Blessed are the Hungry

Homily, Solemnity of All Saints

A few years ago when I was still in high school, I played basketball for Elk Point-Jefferson, and at some point, our coach adopted as our motto the word “unsatisfied.” Now I’m not sure if that was supposed to be an indication of how well we played, and “unsatisfied” is definitely more challenging to say at the end of a huddle, rather than just saying “break” or “Huskies,” but it did drive home to us that we should always be striving for more, never fully satisfied with how we played during our last game, or how much we hustled during our last practice, or how many free throws we were able to make yesterday. Unsatisfied. We should always be striving for more.

As true as this is for athletes and sports, it is even more important in our lives of faith and in our relationship with Jesus Christ. Instead of a game we’re playing and trying to win, we have just one life entrusted to us by God. We need to be continually striving to live it well, according to the truth of who God made us to be; to practice, every day, as long as it takes, to get good at receiving God’s love, and sharing that love with everyone we meet, to love even those who don’t deserve it, because we didn’t deserve it. And since our eternal destiny depends upon how we live this one life, we should be willing to lose everything else in this short life on earth, if only we might receive the salvation Christ has for us in eternity. Are we doing everything we possibly can, to make sure that we are headed for heaven, to join with the Saints in God’s glory, or do other questions and concerns take priority? Am I more concerned about what other people think of me and my place in this world, rather than about what God is asking of me and my place in the world to come?

All the Saints that we celebrate today were those who were always striving for more, always challenging themselves and being challenged by God to answer more fully each day the call to holiness, to pray without ceasing and to serve the least ones. Unsatisfied. The Venerable Solanus Casey, who was born in Wisconsin and who will be beatified later this month in Detroit, Michigan, Solanus was a man who grew up, lived, and worked here in the Midwest, and he was always striving to better serve those who were sick, those who asked for his prayers, always striving to give more and more of himself to Jesus Christ in the Eucharist.

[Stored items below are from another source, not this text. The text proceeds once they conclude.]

DFT results

## ZrHf₅N₅ (C2/m), neutral vacant Hf site (site 1 of 3), 44-atom cell, chemical potentials of the pure elements
HSE results
remark: doubtful: it includes the strain energy of another functional's geometry
formation energy: 2.23 eV

## W₃V₂N₅ (P6̄m2)
LDA results
density of states within about 0.4 eV of the Fermi level: 0.397 states/eV per atom

## Al₄Ga₃ZnSr₂ (P4̄m2)
HSEsol results
density of states within about 0.4 eV of the Fermi level: 0.201 states/eV per atom

## AgAlTe2 (I-42d)
GGA-PBEsol results
bulk modulus: 51 GPa

## Ti5TaIr2 (P-4m2), neutral Ti vacancy (site 1 of 2), 32-atom cell
vdW-DF-cx results
density of states within about 0.4 eV of the Fermi level: 1.183 states/eV per atom

## ZrTeS₄, substitutional Sb on the Te site in a sheet, on 1 of 6 sublattice sites
PET-OMat-S (machine-learned potential) results
substitution energy: -0.67 eV

## CuCoMgO₄ (Imma), neutral vacant O site (3-fold site), cell size N_atoms = 28
HSE results
calculated widest gap near the Fermi level: 1.097 eV
calculated gap between filled and empty levels: 1.097 eV
net spin moment of the cell: 10 μB
largest spin moment on one atom: 1.741 μB

## LaBaTe₂ (R3̄m)
GGA-PBEsol results
formation energy: -1.68 eV/atom

## Bi₂MnMgS₄Br₂(100) (C2/m), thickness t = 12.5 Å
r2SCAN+SOC results
remark: not the ground state
magnetic moment: 0.50 μB/atom

## Pb₂HgSr₄(0001) (R3̄m), thickness t = 9.2 Å
r²SCAN results
electron affinity: 2.14 eV

## TiCr₂NiO₆ (R3)
HSE results
calculated widest gap near the Fermi level: 3.880 eV
calculated gap between filled and empty levels: 3.880 eV
largest spin moment on one atom: 2.627 μB

## AlCuSc₂ (P4/mmm), neutral vacant Cu site, cell size N_atoms = 32
vdW-DF3-opt1 results
density of states within about 0.4 eV of the Fermi level: 0.789 states/eV per atom

## Zr₄AsSe₅ (C2/m)
TM results
remark: doubtful: it includes the strain energy of another functional's geometry
formation energy: -1.36 eV/atom

## CoMnGe (P6₃/mmc), substitutional Rh on the Co site, on 1 of 12 sublattice sites
HSE results
density of states within about 0.4 eV of the Fermi level: 0.252 states/eV per atom
spin polarisation near the Fermi level: -4.31 %
net spin moment of the cell: 53.49 μB
largest spin moment on one atom: 3.809 μB

## V(001) (Pm3̄n), thickness t = 6.5 Å
r²SCAN results
work function: 4.34 eV
experiment: V (Im-3m): work function = 4.1 eV (W0 in W = W0 + alpha T, extrapolated to 0 K, thermionic emission)

## CoTi2Si2 (P4/mbm), (100) surface, 5.9 Å film
HSE results
work function: 4.13 eV

## Re8CrFeSi6 (I-42m)
LDA results
magnetic moment: 0.12 μB/atom

## Al₈CuPtRh₂ (C222), substitutional Pd on the Cu site, on 1 of 4 sublattice sites
HISS results
density of states within about 0.4 eV of the Fermi level: 0.308 states/eV per atom

## Fe2Co2Al7 (C2/m), (100) surface, 8.9 Å film
GGA-PBEsol results
magnetic moment: 0.29 μB/atom

## Sc2Pd3Sn2 (R3m), (11-20) surface, 4.5 Å film
HSE results
work function: 3.79 eV

## Hf₆N₅ (C2/m)
PET-MAD-S 1.6 (machine-learned potential) results
shear modulus (Hill average): 137.0 GPa
Young's modulus (Hill average): 340.3 GPa
Poisson's ratio (Hill average): 0.242
longitudinal speed of sound in a polycrystal: 5.426 km/s
transverse speed of sound in a polycrystal: 3.166 km/s
elastic Debye temperature: 449.2 K

## In₂La₆C (Fm3̄m), neutral In on the La site, cell size N_atoms = 36
HSE results
density of states within about 0.4 eV of the Fermi level: 0.717 states/eV per atom

## TaZr₃S₈ (R3̄m), substitutional Nb on the Ta site, on 1 of 4 sublattice sites
HSE06+D3(BJ) results
substitution energy: 0.22 eV

## Zn₂CaBaGe₂ (P3̄m1), neutral vacant Zn site, 24-atom cell, chemical potentials of the pure elements
GGA-PBEsol results
formation energy: 1.27 eV

## CuNi(101̄0) (P6₃/mmc), thickness t = 6.4 Å
GGA-PBEsol results
mean distance to the nearest neighbour: 2.411 Å
distance between the film's outermost nuclei: 5.166 Å
shortest distance between two atoms: 2.356 Å

## YSc2CBi (P2/m), Sb substituting for Bi, 1 in 6
PET-MAD-S 1.6 (machine-learned potential) results
substitution energy: -0.66 eV

## Ni₂ScGe₃(101) (I4/mmm), thickness t = 7.7 Å
HISS results
remark: doubtful: it includes the strain energy of another functional's geometry
surface energy: 1.62 J/m2

## YC (C2/m), neutral vacant Y site (5-fold site), in the carbon-rich limit, using a cell of 24 atoms
r2SCAN+rVV10 results
formation energy: 2.95 eV

## Mg₆S₅Se(010) (C2/m), thickness t = 16.6 Å
WC results
ionization potential: 5.02 eV

## CaSr₃Ba₂ (Amm2)
GGA-PBEsol results
formation energy: 0.02 eV/atom

## CuBa₂P₂O₈ (C2/m)
GGA-PBEsol results
remark: not the ground state
largest spin moment on one atom: 0.622 μB

## Al4GaN3As2 (P1)
LDA results
remark: doubtful
electron effective mass: 0.30 m_e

Unsatisfied. He was among those who are called Blessed in today’s Gospel, the poor, the meek, the hungry and thirsty, the merciful and clean of heart. Solanus Casey was among those who were never fully satisfied with life in this world, or among those who don’t allow themselves to grow comfortable and complacent with the things of this passing world. We were made for much, much more. Unsatisfied. Are you unsatisfied with the state of your own spiritual life? If so, you’re on the right track. But don’t stay there. Keep chasing after Jesus. Keep striving after all the Saints.